→ **TEXT BLOCK**:
········
The dead are naturally spared
this visit; it is only the living who can now complain, and it works
hardest on the once-active member of the guild – he is never
convinced that he can retire nor can he sound convincing to others
when he says he has retired, there being no pension or similar
benefits to be derived from quitting the typewriter. For him who
sits diligently at his desk, it’s a pleasing nuisance—someone
has taken notice, but why in this way? Casting about for an
explanation, he sees a reward in the thought that he gets a close
view, for a full half-hour at least, of the young generation.
It does not do to make denials:
“When did you start writing?” the kids ask. “A long time
ago,” the writer replies, but even as the kids dutifully write
this information in their notebooks, he doubts whether that is a
fact worthy of record. One knows that it was only yesterday that one
really started, that it was only yesterday that self-confidence
came, only yesterday when that big knotty problem one has been
working for months was somehow resolved. The more distant past has
been a hornet’s nest of dreams, frustrations, and adversity of the
more taxing kind, nightmares and worse of all, debts. There has been
no time for writing at all. He knew that becoming a writer is a
matter of self-appointment, a designation that can only be presented
to and approved by the commission of performance. And one hasn’t
been allowed that chance. Or, if yesterday had consisted of adequate
schooling, a comfortable home, perhaps even a good writing table
with a chrome-plated reading lamp to match, not to mention a library
overlooking a garden that has been photographed for the press,
one’s command of words has grown dubious, one’s spelling even
has become erratic, to say nothing of the fact that the big idea has
slipped away, and that against all this one’s only ally is
hope—whose loyalty, of course, is far from consistent.
“Do you believe in
inspiration?” The young people do not know what inspiration is.
Someone has told them it’s some pretty face, perhaps with dimples
n both cheeks. The rustle of stiffly starched skirts? Some
memory-haunting melody? If the writer happens to be a married
person, the question asked is no less awkward, and one begins to
wonder what one’s in-laws would be like, had one been truly joined
in wedlock to inspiration. It does not help to explain to the young
that inspiration is quite simply an idea, the merest flash of
insight; that it disappears before one can do anything with it, let
alone “live” with it for any length of time; that here, one
would do well to recall the famous injunction that “in dreams
begin responsibilities”; that inspiration does not really inspire
us much as it breeds wok and that its essential function is to
circumvent Parkinson’s Law. Hence, it commits one’s energies and
exhausts one’s powers.
········
→ **EXERCISE INSTRUCTIONS**: According to the text about writers and their young visitors, what does the writer reply when the kids ask him "When did you start writing?" Please give only his words.

→ **SOURCE DATA**:
········
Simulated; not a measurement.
{"formula": "Ta4Pt2C", "space_group": "Fd-3m", "property": "relaxed structure and formation energy", "method": {"name": "r²SCAN", "program": "dft", "known_error": "On alloys and other crystals with few anions or none in our tests, it missed measured formation enthalpies by 0.05 eV per atom and volumes by 1.5% on average. Its competing phases and elements may have used any of our builds. Put on one zero, their energies agreed within 0.13 meV per atom in nine of ten, but about one magnetic run in fifty ended in another state."}, "notes": ["A learned potential took the relaxation's first steps, and DFT finished it. No distortion of lower symmetry was looked for, except any that an order of spins or orbitals brings, so the crystal may be unstable against one.", "The values with spin–orbit coupling rest on a further run, with no atom moved. All the others leave it out.", "The hull is built from a list of measured and predicted phases of these elements, in the same method. Most of those were relaxed by a learned potential and then loosely by DFT, which in a few left the potential's cell as it was.", "In our tests the cohesive energies of 22 transition metals missed by 0.4 eV per atom on average, and a compound carries its elements' errors in proportion.", "The states at the Fermi level are averaged over about 0.1 eV.", "A label such as Ta1 counts that element's sites, in the structure's order.", "The formation energy is relative to bcc Ta, fcc Pt and graphite.", "Our list of phases has no other structure of this formula, so none was compared."], "structure": {"origin_choice": 2, "cell": {"a": 12.004}, "sites": [["Ta", "16c", 0, 0, 0], ["Ta", "48f", 0.4466, 0.125, 0.125], ["Pt", "32e", 0.2101, 0.2101, 0.2101], ["C", "16d", 0.5, 0.5, 0.5]], "relaxed_in": "r²SCAN", "before_relaxation": {"source": "a guess, made by putting other elements into another crystal's structure, and relaxing or resizing it with learned potentials", "space_group": "Fd-3m", "origin_choice": 2, "cell": {"a": 11.996}, "sites": [["Ta", "16c", 0, 0, 0], ["Ta", "48f", 0.447, 0.125, 0.125], ["Pt", "32e", 0.2105, 0.2105, 0.2105], ["C", "16d", 0.5, 0.5, 0.5]]}}, "values": {"formation_energy_eV_per_atom": -0.664, "energy_above_hull_meV_per_atom": 30, "cohesive_energy_eV_per_atom": 7.92, "band_gap_eV": 0.0, "states_at_fermi_level_per_eV_per_atom": 0.65, "unenhanced_sommerfeld_coefficient_mJ_per_K2_per_mol_of_atoms": 1.53, "density_g_per_cm3": 17.29, "volume_Å3_per_atom": 15.44, "magnetic_order": "none", "formation_energy_with_spin_orbit_eV_per_atom": -0.671, "band_gap_with_spin_orbit_eV": 0.0, "states_at_fermi_level_with_spin_orbit_per_eV_per_atom": 0.62, "dimensions_of_bonding": 3, "is_polar": false, "nearest_neighbours_Å": {"Ta–C": 2.22, "Ta–Pt": 2.61}, "neighbours": {"Ta1": "6 Pt at 2.61 Å and 6 Ta at 3.17 Å [icosahedron]", "Ta2": "2 C at 2.22 Å (146° apart), 4 Pt (2 at 2.80 and 2 at 3.19 Å) and 10 Ta (4 at 3.03, 2 at 3.17 and 4 at 3.24 Å)", "Pt": "9 Ta (3 at 2.61, 3 at 2.80 and 3 at 3.19 Å) and 3 Pt at 2.89 Å", "C": "6 Ta at 2.22 Å [CTa₆ octahedron, angles 86 to 94°]"}, "lowest_mixture_of_other_formulas": [{"formula": "TaPt", "space_group": "P4/mmm", "share_of_atoms": 0.571, "formation_energy_eV_per_atom": -0.69, "structure_is_by_analogy": true}, {"formula": "Ta2C", "space_group": "P-3m1", "share_of_atoms": 0.429, "formation_energy_eV_per_atom": -0.698, "structure_is_from": "the Materials Project"}], "energy_above_that_mixture_meV_per_atom": 30}, "notes_on_the_results": {"notes": ["The relaxed crystal is itself among the listed phases, one built by analogy with a form of Ta₄Ni₂C.", "No lower state came from starting with parallel or opposed spins."]}, "run_times": {"relaxation_and_ground_state": ["The learned potential PET-MAD, first guess at the structure, which DFT may not use (28 atoms): 6 s on 4 vCPUs (AMD EPYC).", "r²SCAN single point, 3 runs (28 atoms): from 15 s (3×3×3 k-mesh, spin-polarised) to 16 s (108 k-points, light settings) on 4 vCPUs, summing to 47 s.", "r²SCAN single point, 11 runs: from 8 s (28 atoms, 5×5×5 k-mesh, spin-polarised, light settings) to 75 s (56 atoms, 54 k-points, spin-polarised, light settings) on 16 vCPUs (Intel Xeon), summing to 5.2 min.", "r²SCAN relaxation (28 atoms, 5×5×5 k-mesh, 4 steps): 17 s on 16 vCPUs (Intel Xeon).", "r²SCAN single point with band energies (28 atoms, 5×5×5 k-mesh, bands at 29 k-points): 15 s on 16 vCPUs (Intel Xeon).", "r²SCAN single point with density of states (28 atoms, 4×4×4 k-mesh, 8×8×8 k-mesh for the density of states): 23 s on 16 vCPUs (Intel Xeon).", "r²SCAN+SOC single point with density of states (28 atoms, 4×4×4 k-mesh, 8×8×8 k-mesh for the density of states): 66 s on 16 vCPUs (Intel Xeon).", "Together these used 2.0 vCPU-hours."]}}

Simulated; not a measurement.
{"formula": "V2SeS3", "space_group": "C2/m", "property": "orbital make-up of the electronic states", "method": {"name": "r²SCAN+rVV10, with Löwdin's projections of the states", "program": "our DFT code", "known_error": "In our tests on 61 crystals, our DFT code and VASP agreed within 0.05 eV on a centre and 1 point on a share nine times in ten, but another choice of orbitals often changes a share by 10 to 60% of itself, and typically moves a centre by 0.1 eV, or by 0.3 for an early metal's d and 0.7 for a metal's p."}, "notes": ["Our DFT code projects the states on free atoms' orbitals, made orthogonal by Löwdin's method, and our own script averages over energy, so counts and shares are approximate.", "A shell's centre is the mean energy of the middle 80% of its filled states, over all its element's atoms, and its marks are the means around their 10% and 90% points. Its count includes its share of the bonds, so a formally empty shell has one too.", "Energies are from the Fermi level, and states are counted down to −17 eV. A shell may have gaps between its marks, so its centre is a mean and needn't be a level. Weight in a distant band can pull a mark far out, and the centre too.", "Densities of states are of both spins, and are converged to about 5%, except beside narrow peaks and in dips. Those at the Fermi level are averaged over about 0.1 eV, so beside a steep edge they take in its tail.", "The rest of the states lies in shells that aren't named, such as most elements' outer s, or in no orbital, as between the atoms. Most metals' empty p shells aren't projected on, so their neighbours' counts and shares take in part of that weight.", "These states are calculated without spin–orbit coupling, which would split Se 4p.", "The remaining notes are on the crystal's structure and ground state.", "Without a U, r²SCAN+rVV10 can turn an insulating sulfide or selenide with moments into a metal, as r²SCAN did GaV₄S₈ in our tests, though most such metals had no gap in HSE06 either.", "r²SCAN+rVV10 can give a metal moments that are too large, or that the real one lacks, and can choose the wrong order."], "caution": "The crystal's structure or ground state is in some doubt; see the notes after the results.", "values": {"filled_shells": {"V 3d": {"electrons_per_atom": 3.7, "centre_eV": -2.86, "lower_mark_eV": -6.7, "upper_mark_eV": -0.6}, "Se 4p": {"electrons_per_atom": 4.4, "centre_eV": -3.09, "lower_mark_eV": -5.3, "upper_mark_eV": -1.2}, "S 3p": {"electrons_per_atom": 4.5, "centre_eV": -3.55, "lower_mark_eV": -5.4, "upper_mark_eV": -1.5}}, "states_at_the_fermi_level_per_eV_per_atom": 0.19, "mean_states_per_eV_per_atom_in_ranges_from_the_fermi_level": {"−1.5 to 0 eV": 0.42, "−0.3 to 0 eV": 0.19, "0 to 0.3 eV": 0.75, "0 to 1.5 eV": 0.73}, "shares_at_the_fermi_level_percent": {"V 3d": 73, "S 3p": 16, "Se 4p": 9, "the rest": 2}, "states_at_the_fermi_level_per_eV_per_atom_of_its_element": {"V 3d": 0.42, "Se 4p": 0.11, "S 3p": 0.061}}, "structure": {"cell": {"a": 15.304, "b": 3.262, "c": 11.476, "beta": 127.67}, "sites": [["V", "4i", 0.2517, 0, 0.3841], ["V", "4i", 0.2471, 0, 0.8819], ["Se", "4i", 0.377, 0, 0.8127], ["S", "4i", 0.1298, 0, 0.9435], ["S", "4i", 0.1302, 0, 0.445], ["S", "4i", 0.3621, 0, 0.3009]], "relaxed_in": "r²SCAN+rVV10", "starting_structure": "a calculated one from the Alexandria database"}, "ground_state": {"method": "r²SCAN+rVV10", "program": "our DFT code", "energy_above_hull_meV_per_atom": 61, "magnetic_order": "ferromagnetic", "kind_of_order_is_decided_in_this_method": false}, "notes_on_the_results": {"notes": ["Within 1.5 eV of the Fermi level the density of states, per eV and atom and averaged over about 0.1 eV, is highest (1.16) at +0.75 eV. It stays above half of that from +0.08 to +1.08 eV. Within 1.5 eV of the Fermi level it is lowest (0.16) at −0.10 eV.", "The remaining notes are on the crystal's structure and ground state.", "The magnetic order is undecided, since the lowest states are too close to rank with confidence."]}, "run_times": {"this_property": ["Our DFT code, r²SCAN+rVV10 single point with density of states (12 atoms, 11×11×11 k-mesh, 21×21×21 k-mesh for the density of states, spin-polarised): 6.4 min on 16 vCPUs (AMD EPYC)."]}}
········
→ **EXERCISE ANSWER**: "A long time ago."